ASC 805-50-30 states that “assets are recognized based on their cost to the acquiring entity, which generally includes the transaction costs of the asset acquired, and no gain or loss is recognized. Assets acquired in which the consideration given is cash are measured by the amount of cash paid, which generally includes transaction costs.”
Generally, this would require the allocation of the cash purchase price of $276,852,116 plus the transaction costs of $498,268 to the assets acquired and liabilities assumed. However, the assets acquired and liabilities assumed are financial assets. ASC 860 – Transfers and Servicing (of financial assets) governs the cost at which financial assets should be recorded at initial measurement.Specifically, paragraph 860-20-30-2 states “the transferee shall initially measure, at fair value, any asset or liability recognized.” Based on this guidance, the allocation of the purchase price, including transaction costs, is limited to the fair value of the assets acquired. Based on the independent third-party valuation report received from Duff & Phelps, LLC as of September 30, 2016, the Company determined the fair value of the assets acquired was equal to the cash purchase price, and that the transaction costs were in excess of the aggregate fair value of the assets acquired and liabilities assumed. Therefore, the transaction costs have been expensed and included in the consolidated statement of operations based on the nature of the expense, in this case professional fees. There were no disagreements noted with the Company’s independent auditors as part of the Company’s 2016 audit.

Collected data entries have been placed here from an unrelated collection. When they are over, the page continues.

Computed values

According to DFT (r2SCAN), Rh2AgCu3 (Pm) has a density of states within about 0.2 eV of the Fermi level of 0.756 states/eV per atom.
According to DFT (r2SCAN), NbW2Mo2 (Cm) (+2.4% biaxial strain in the (001) plane) has a density of states within about 0.2 eV of the Fermi level of 0.441 states/eV per atom, an energy relative to the unstrained cell of 22.56 meV/atom and a mean in-plane stress, positive in tension of 9.444 GPa.
At the DFT-PBE level, TiLi (P4/nmm) shows a density of states within about 0.2 eV of the Fermi level of 0.869 states/eV per atom.
At the DFT-PBE level, A15 Ta3Si (Pm-3n) (+3% uniaxial strain along [110], other dimensions held) shows a density of states within about 0.2 eV of the Fermi level of 1.078 states/eV per atom, an energy relative to the unstrained cell of 13.14 meV/atom and a uniaxial stress, positive in tension of 8.190 GPa.
At the DFT (r2SCAN) level, Ru5Pt3 (P-6m2) (+1% biaxial strain in the (0001) plane) shows a density of states within about 0.2 eV of the Fermi level of 1.110 states/eV per atom, an energy relative to the unstrained cell of 4.856 meV/atom and a mean in-plane stress, positive in tension of 5.284 GPa.
At the DFT-PBE level, MoC (F-43m) shows a density of states within about 0.2 eV of the Fermi level of 0.632 states/eV per atom and a mean Fermi velocity of 3.658 10⁵ m/s.
According to PBE+D3(BJ), Sc2Bi2Te3 (R-3m) has a density of states within about 0.2 eV of the Fermi level of 1.032 states/eV per atom.
At the vdW-DF-cx level, SrCaFeBiO6 (F-43m) (on the lattice of BaCaFeBiO6) (remark: doubtful) shows a density of states within about 0.2 eV of the Fermi level of 0.170 states/eV per atom and a spin polarisation near the Fermi level of -79.23 %.
At the DFT (LDA) level, WGeSi (I4mm) shows a density of states within about 0.2 eV of the Fermi level of 0.162 states/eV per atom and a mean Fermi velocity of 4.793 10⁵ m/s.
At the DFT-PBE level, CoNi4Cu5 (P-6m2) (-0.75% biaxial strain in the (0001) plane) (remark: doubtful) shows a density of states within about 0.2 eV of the Fermi level of 1.120 states/eV per atom, an energy relative to the unstrained cell of 1.584 meV/atom and a mean in-plane stress, positive in tension of -2.888 GPa.
According to DFT-PBEsol, Li3La (Pm-3m) has a density of states within about 0.2 eV of the Fermi level of 1.576 states/eV per atom, a mean Fermi velocity of 1.415 10⁵ m/s and an energy relative to the Fm-3m structure of 81.41 meV/atom.
According to r2SCAN+D4, Ca2CdZnS4 (P4/mmm) (remark: doubtful) has a density of states within about 0.2 eV of the Fermi level of 0.022 states/eV per atom.
At the DFT (LDA) level, Cr2OSe (P-4m2) (remark: not the ground state) shows a density of states within about 0.2 eV of the Fermi level of 0.567 states/eV per atom, a mean Fermi velocity of 1.761 10⁵ m/s, a spin polarisation near the Fermi level of 39.62 % and a largest spin moment on one atom of 2.137 μB.
At the DFT-PBEsol level, Ta2Nb3P5 (R-3m) shows a density of states within about 0.2 eV of the Fermi level of 0.652 states/eV per atom.
In the lab, NbC (Fm-3m) shows a shear modulus of 188 GPa (B1, 300 K), a Young's modulus of 429 GPa (polycrystal, 300 K, nanoindentation), a C11 of 620 GPa (rock salt, single crystal) and a C12 of 200 GPa (rock salt, single crystal). At the optB88-vdW level, rock-salt NbC (Fm-3m) shows a density of states within about 0.2 eV of the Fermi level of 0.381 states/eV per atom, a mean Fermi velocity of 7.855 10⁵ m/s, a shear modulus (Hill average) of 197.1 GPa, a Young's modulus (Hill average) of 483.7 GPa, an elastic constant C11 of 645.1 GPa and an elastic constant C12 of 120.3 GPa.
At the DFT-PBE level, ReMoO6 (P4/mmm) shows a density of states within about 0.2 eV of the Fermi level of 0.160 states/eV per atom.
According to LDA+SOC, W6PtAl (Pm-3) (+1% biaxial strain in the (001) plane) has a density of states within about 0.2 eV of the Fermi level of 0.537 states/eV per atom.
At the LAK level, Mo3NbC3Si (Immm) (on the lattice of Ta3NbC3Si) shows a density of states within about 0.2 eV of the Fermi level of 0.724 states/eV per atom.
According to DFT-PBEsol, double perovskite Ba2CoWO6 has a density of states within about 0.2 eV of the Fermi level of 0.463 states/eV per atom, a spin polarisation near the Fermi level of -99.93 %, a shear modulus (Hill average) of 63.36 GPa, a Young's modulus (Hill average) of 166.5 GPa, an elastic constant C11 of 203.0 GPa and an elastic constant C12 of 122.2 GPa.
According to DFT-PBE, InGaAsBi (Pmm2) (+1.2% biaxial strain in the (100) plane) has a density of states within about 0.2 eV of the Fermi level of 0.135 states/eV per atom, an energy relative to the unstrained cell of 1.983 meV/atom and a mean in-plane stress, positive in tension of 0.755 GPa.
At the revPBE level, TiVSi4 (F222) (-3.6% biaxial strain in the (100) plane) shows a density of states within about 0.2 eV of the Fermi level of 0.280 states/eV per atom.
At the WC level, CoPt2NiSi4 (Pm) shows a density of states within about 0.2 eV of the Fermi level of 0.298 states/eV per atom.
At the DFT-PBEsol level, MnVAs2Br2 (Pm) (+3% shear strain between [010] and [001]) (remark: doubtful) shows a density of states within about 0.2 eV of the Fermi level of 0.418 states/eV per atom and a spin polarisation near the Fermi level of 7.43 %.
At the DFT (r2SCAN) level, Al4NPSb2 (R3m) (at 1 GPa) shows a density of states within about 0.2 eV of the Fermi level of 0.095 states/eV per atom.
At the revPBE level, MnIn2TiO6 (P-6m2) (remark: doubtful: the average over energy may be far from the value at the Fermi level itself, and can even change the other way) shows a density of states within about 0.2 eV of the Fermi level of 0.349 states/eV per atom and a spin polarisation near the Fermi level of 31.06 %.
According to vdW-DF-C09, Cu2ZnSnO4 (P4mm) (remark: doubtful: it relaxed to a cell whose proportions differ from the given one's by over 8%) has a density of states within about 0.2 eV of the Fermi level of 0.321 states/eV per atom.
At the optB88-vdW level, HfTaC2 (R-3m) shows a density of states within about 0.2 eV of the Fermi level of 0.289 states/eV per atom and a mean Fermi velocity of 7.349 10⁵ m/s.
At the DFT-PBE level, PtNiGeSi (P21/m) shows a density of states within about 0.2 eV of the Fermi level of 0.346 states/eV per atom.
At the DFT (r2SCAN) level, HfTaO4 (R-3m) shows a density of states within about 0.2 eV of the Fermi level of 0.891 states/eV per atom.
At the PW91 level, YNi2B2C (I4/mmm) shows a density of states within about 0.2 eV of the Fermi level of 0.486 states/eV per atom.
At the DFT-PBE level, D03 Cu3Al shows a density of states within about 0.2 eV of the Fermi level of 0.273 states/eV per atom and a mean Fermi velocity of 11.73 10⁵ m/s.
At the r2SCAN+rVV10 level, AgZn (R-3m) (on the lattice of CuZn) shows a density of states within about 0.2 eV of the Fermi level of 0.228 states/eV per atom and a mean Fermi velocity of 13.20 10⁵ m/s.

{"formula": "LaBaO₂Br", "sg": "I4mm, tetragonal", "xc": "revTPSS", "formation energy from the elements [eV per atom]": -2.95}
{"formula": "RbZnBi", "sg": "P4/nmm", "case": "on the lattice of KZnBi", "xc": "HSE06 hybrid DFT", "calculated band gap Eg [eV]": 0.00}
{"formula": "PbH₃BrClF", "sg": "Pnma, orthorhombic", "case": "at a pressure of 4 GPa", "xc": "rVV10", "orientationally averaged effective hole mass (harmonic average) [m_e]": 0.921}
{"formula": "ordered Zr₀.₂Ti₀.₈N", "sg": "I4/mmm, tetragonal", "xc": "SevenNet-0 (machine-learned potential)", "remark": "without LO-TO splitting", "highest optical phonon frequency at Γ [1/cm]": 573}
{"formula": "RbInI₄O₁₂", "sg": "C2, monoclinic", "xc": "DFT-LDA", "remark": "doubtful: it includes the strain energy of another functional's geometry", "formation energy from the elements [eV per atom]": -0.70}
{"formula": "Zn₄InPbSi₂As₈", "sg": "Amm2, orthorhombic", "case": "uniaxial strain ε = -1% along [010]", "xc": "GAM", "atomic volume [Å³ per atom]": 25.3}
{"formula": "MgNb₂O₅", "sg": "Cmcm, orthorhombic", "xc": "HSE06 hybrid DFT", "calculated band gap Eg [eV]": 1.08}
{"formula": "ordered AgTe₀.₂₅Se₀.₂₅S₁.₅", "sg": "P1, triclinic", "xc": "GGA-PBEsol", "calculated minimum direct band gap [eV]": 0.942}
{"formula": "C₃Se₂", "sg": "Cmce, orthorhombic", "xc": "r2SCAN meta-GGA", "remark": "doubtful: it includes the strain energy of another functional's geometry", "formation energy from the elements [eV per atom]": 0.78}
{"formula": "CoWSb₂", "sg": "P6₃/mmc, hexagonal", "xc": "PET-OMat-S (machine-learned potential)", "arithmetic mean of the Voigt and Reuss shear moduli [GPa]": 52.15, "Hill Young's modulus EH [GPa]": 138.5, "C11 [GPa]": 165.8, "C12 [GPa]": 98.69, "C13 [GPa]": 125.3, "C33 [GPa]": 200.8}
{"formula": "La₄RhCu₃", "sg": "Pmm2, orthorhombic", "xc": "GGA-PBEsol", "formation energy from the elements [eV per atom]": -0.27}
{"formula": "stillwellite-type PbBPO₅", "case": "biaxial ε∥ = +2.4%, (101̄0) plane", "experiment": "unstrained PbBPO5 (P3121): volume = 11.55 Å³/atom (diffraction)", "xc": "GGA-PBEsol", "atomic volume [Å³ per atom]": 12.2}
{"formula": "SnS₂", "sg": "Fd3̄m, cubic", "case": "at a pressure of 2 GPa", "xc": "GLLB-SC", "orientationally averaged effective hole mass (harmonic average) [m_e]": 0.848}
{"formula": "C6N4", "sg": "Pm-3m", "xc": "r²SCAN+D3(BJ)", "bulk modulus [GPa]": 393}
{"formula": "Au2HgSiSSe3", "sg": "Cm", "xc": "HSE06 hybrid DFT", "density [g/cc]": 7.099, "average nearest-neighbor distance [Å]": 2.311, "unit cell dimension a [Å]": 8.952, "lattice constant b [Å]": 7.880, "c lattice constant [Å]": 7.317, "conventional unit cell angle β [°]": 126.1}
{"formula": "C₉H₅N", "sg": "P1̄, triclinic", "case": "at a pressure of 1 GPa", "experiment": "C9H5N (P-1) at ambient pressure: volume = 11.28 Å³/atom (120 K, diffraction)", "xc": "PET-MAD-S 1.6+D3(BJ) (machine-learned potential)", "atomic volume [Å³ per atom]": 10.1}
{"formula": "Hg₃BeSTe₃", "sg": "R3m, rhombohedral", "xc": "GGA-PBEsol", "arithmetic mean of the Voigt and Reuss shear moduli [GPa]": 15.76, "Hill Young's modulus EH [GPa]": 42.61, "C11 [GPa]": 68.68, "C12 [GPa]": 34.78, "C13 [GPa]": 34.46, "C33 [GPa]": 90.35}
{"formula": "SmFeGe", "sg": "P4/nmm, tetragonal", "xc": "PET-OMat-S (machine-learned potential)", "arithmetic mean of the Voigt and Reuss shear moduli [GPa]": 35.88, "Hill Young's modulus EH [GPa]": 93.03, "C11 [GPa]": 154.2, "C12 [GPa]": 42.50, "C13 [GPa]": 59.36, "C33 [GPa]": 80.64}
{"formula": "Sr₄PdCuZn₂", "sg": "P6̄m2, hexagonal", "case": "in the Ba₄PdCuZn₂ lattice", "xc": "HSE06+D3(BJ)", "D(E) averaged from about 0.2 eV below to about 0.2 eV above EF [states/eV per atom]": 0.646}
{"formula": "Sr₂ZrSnO₆", "sg": "Pmm2, orthorhombic", "xc": "SevenNet-l3i5 (machine-learned potential)", "softest optical mode frequency at q = 0 (negative if unstable) [1/cm]": 25.48}
{"formula": "Mn₄Ni₅", "sg": "I4/mmm, tetragonal", "xc": "LDA (VWN)", "remark": "not the ground state", "D(E) averaged from about 0.2 eV below to about 0.2 eV above EF [states/eV per atom]": 1.132, "spin polarization around the Fermi energy [%]": 42.30, "maximum local spin moment [μ_B]": 2.677}
{"formula": "PtAu5", "sg": "P2/m", "xc": "GGA-PBEsol", "average of the 12 shortest interatomic distances from the Pt site [Å]": 2.871}
{"formula": "full-Heusler MnNi₂Sb", "case": "uniaxial strain ε = +2% along [001]", "experiment": "unstrained MnNi2Sb (Fm-3m): volume = 13.50 Å³/atom (diffraction)", "xc": "GGA-PBEsol", "atomic volume [Å³ per atom]": 13.3}
{"formula": "La3Cu4In4", "sg": "I-43m", "xc": "GGA-PBEsol", "D(E) averaged from about 0.4 eV below to about 0.4 eV above EF [states/eV per atom]": 0.519}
crystal & space group & case & method & remark & result \\
\hline
Ca and Zr co-doped wurtzite AlN (4.17% and 4.17% of cation sites, respectively) & - & zero pressure, one Al44Ca2Zr2N48 SQS, single-domain state & DFT-r2SCAN & the same calculation in r2SCAN+rVV10 missed its lab check & piezoelectric charge constant d33 7.1 pm/V; piezoelectric charge constant d31 -2.8 pm/V; piezoelectric charge constant d15 -2.9 pm/V; effective thin-film piezoelectric constant d33,f, clamped in plane, along c 5.13 pm/V \\
TiF4* + SiI3* -> TiF3* + SiFI3* on Si-terminated C54-TiSi2 (111) & - & - & RPBE//rev-vdW-DF2 & DFT didn't follow the whole path; further bonds break past the saddle & activation barrier with respect to the separately adsorbed reactants 1.56 eV \\
reaction Cu(dmap)* → Cu(CH3N(CH3)CH2C(CH3)O)* + H* on Cu(111) & - & dmap: 1-dimethylamino-2-propoxide & r2SCAN+rVV10//rev-vdW-DF2 & this method puts whole depositions too far uphill & reaction energy relative to isolated adsorbed species, without coadsorbate interactions 0.46 eV \\
reaction MoOCl4(g) + 4 Zn(C2H5)2(g) → Mo(s) + 4 Zn(C2H5)Cl(g) + 7/2 C2H4(g) + CO(g) + 3 H2(g) & - & - & optB88-vdW//rev-vdW-DF2 & this method missed its lab check, putting depositions too far uphill & E_elec(products) − E_elec(reactants) 1.84 eV; ΔG_rxn (200 °C, each gas at 1 bar) -3.18 eV; ΔG_rxn (300 °C, each gas at 1 bar) -4.06 eV; ΔG_rxn (400 °C, each gas at 1 bar) -4.94 eV \\
the gas-phase dissociative ionization e⁻ + SbOF2 → SbF2 + O⁺ + 2 e⁻ & - & - & B2GP-PLYP-D3(BJ)//ωB97X-D3(BJ) & not checked against measurements & 0 K thermochemical limit for the reaction 16.73 eV \\
zinc-blende carborundum & - & Ru atom occupying a C lattice site (Ru_C) & r2SCAN with HSE06 band edges & - & zero-phonon line for electron capture in charge state +2 1.46 eV; structural relaxation energy after a defect of charge +2 captures an electron 0.39 eV; mean energy of the phonons coupled to electron capture by a center of charge +2 66 meV; S (Huang–Rhys, lower bound) for e⁻ capture at q = +2 5.8; classical electron capture barrier for charge state +2 0.76 eV; free-to-bound emission linewidth at 300 K (electron capture in charge state +2) 0.41 eV \\
alpha-quartz SiO2 & P3221 & As on Si's site next to interstitial H, net spin 1 μB at charge +1 and 0 μB at charge 0, in a metastable form at charge +1 & DFT-HSE06 & it has rearranged away from the named sites; one charge is never the lowest (negative U); such barriers missed their lab check, and real ones can be far lower & Marcus activation energy for hole capture by the defect in charge state 0 0.00 eV \\
silver antimony ditelluride & R-3m & r²SCAN geometry & PBEsol + Boltzmann transport with a constant mean free path & the same calculation in r2SCAN missed its lab check; without dispersion, so weakly bound layers or chains may lie too far apart; the lattice has imaginary phonons at 295 K in one or more functionals; the mean Hall coefficient's sign depends on the scattering that is assumed & ordinary low-field Hall coefficient RH for B ∥ a at 295 K (negative for electrons) 7.06 ×10⁻¹⁰ m³/C; low-field ordinary Hall coeff. (295 K, B ∥ c, n-type negative) 9.39 ×10⁻¹⁰ m³/C; ordinary ⟨RH⟩ (295 K, B → 0, orientation average) 7.84 ×10⁻¹⁰ m³/C \\
unimolecular decomposition of AsClBr2(g) to AsBr2(g) and Cl(g) & - & - & CCSD(T)//ωB97X-D3(BJ) & not checked against measurements & D_0 3.05 eV \\
gaseous Ta(NtBu)(OH) & - & name: (tert-butylimido)(hydroxo)tantalum & r2SCAN-D4//ωB97X-D3(BJ) & not checked against measurements & vertical IP 6.56 eV; IE_ad 6.44 eV; electron affinity (vertical) 0.68 eV; adiabatic electron affinity 0.83 eV; VDE (anion) 1.31 eV \\
gaseous Se(NHMe)2 & - & name: bis(methylamido)selenium & binary-encounter-Bethe (BEB) theory on Hartree-Fock orbitals with an ωB97M-V threshold & not checked against measurements & total electron ionization cross section at 10 eV 0.382 Å²; total electron ionization cross section at 12 eV 1.12 Å²; total electron ionization cross section at 15 eV 2.56 Å²; total electron ionization cross section at 20 eV 5.47 Å²; total electron ionization cross section at 30 eV 9.83 Å²; total electron ionization cross section at 50 eV 13.4 Å² \\
gaseous HfCl(NMe2) & - & name: chloro(dimethylamido)hafnium & r2SCAN-D4//ωB97X-D3(BJ) & not checked against measurements & VDE (anion) 0.80 eV \\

In terms of materiality, the transaction costs of $498,268 represented approximately 0.05% of consolidated shareholders’ equity and approximately 1.04% of net investment income, each as of and for the twelve months ended December 31, 2016. Accordingly, the Company does not believe that these transaction costs are material based on the Company’s total shareholders’ equity and its net investment income, nor are they material to the Company’s cash flows, financial position or results of operations. In addition, these transaction costs did not impact the amount of shareholder distributions or the earnings coverage of such distributions.
Conclusion
As this transaction will be accounted for as an asset acquisition, the purchase price will be allocated to the assets acquired and liabilities assumed based on their respective fair value which approximates the cash purchase price. All transaction costs have been expensed during the period incurred.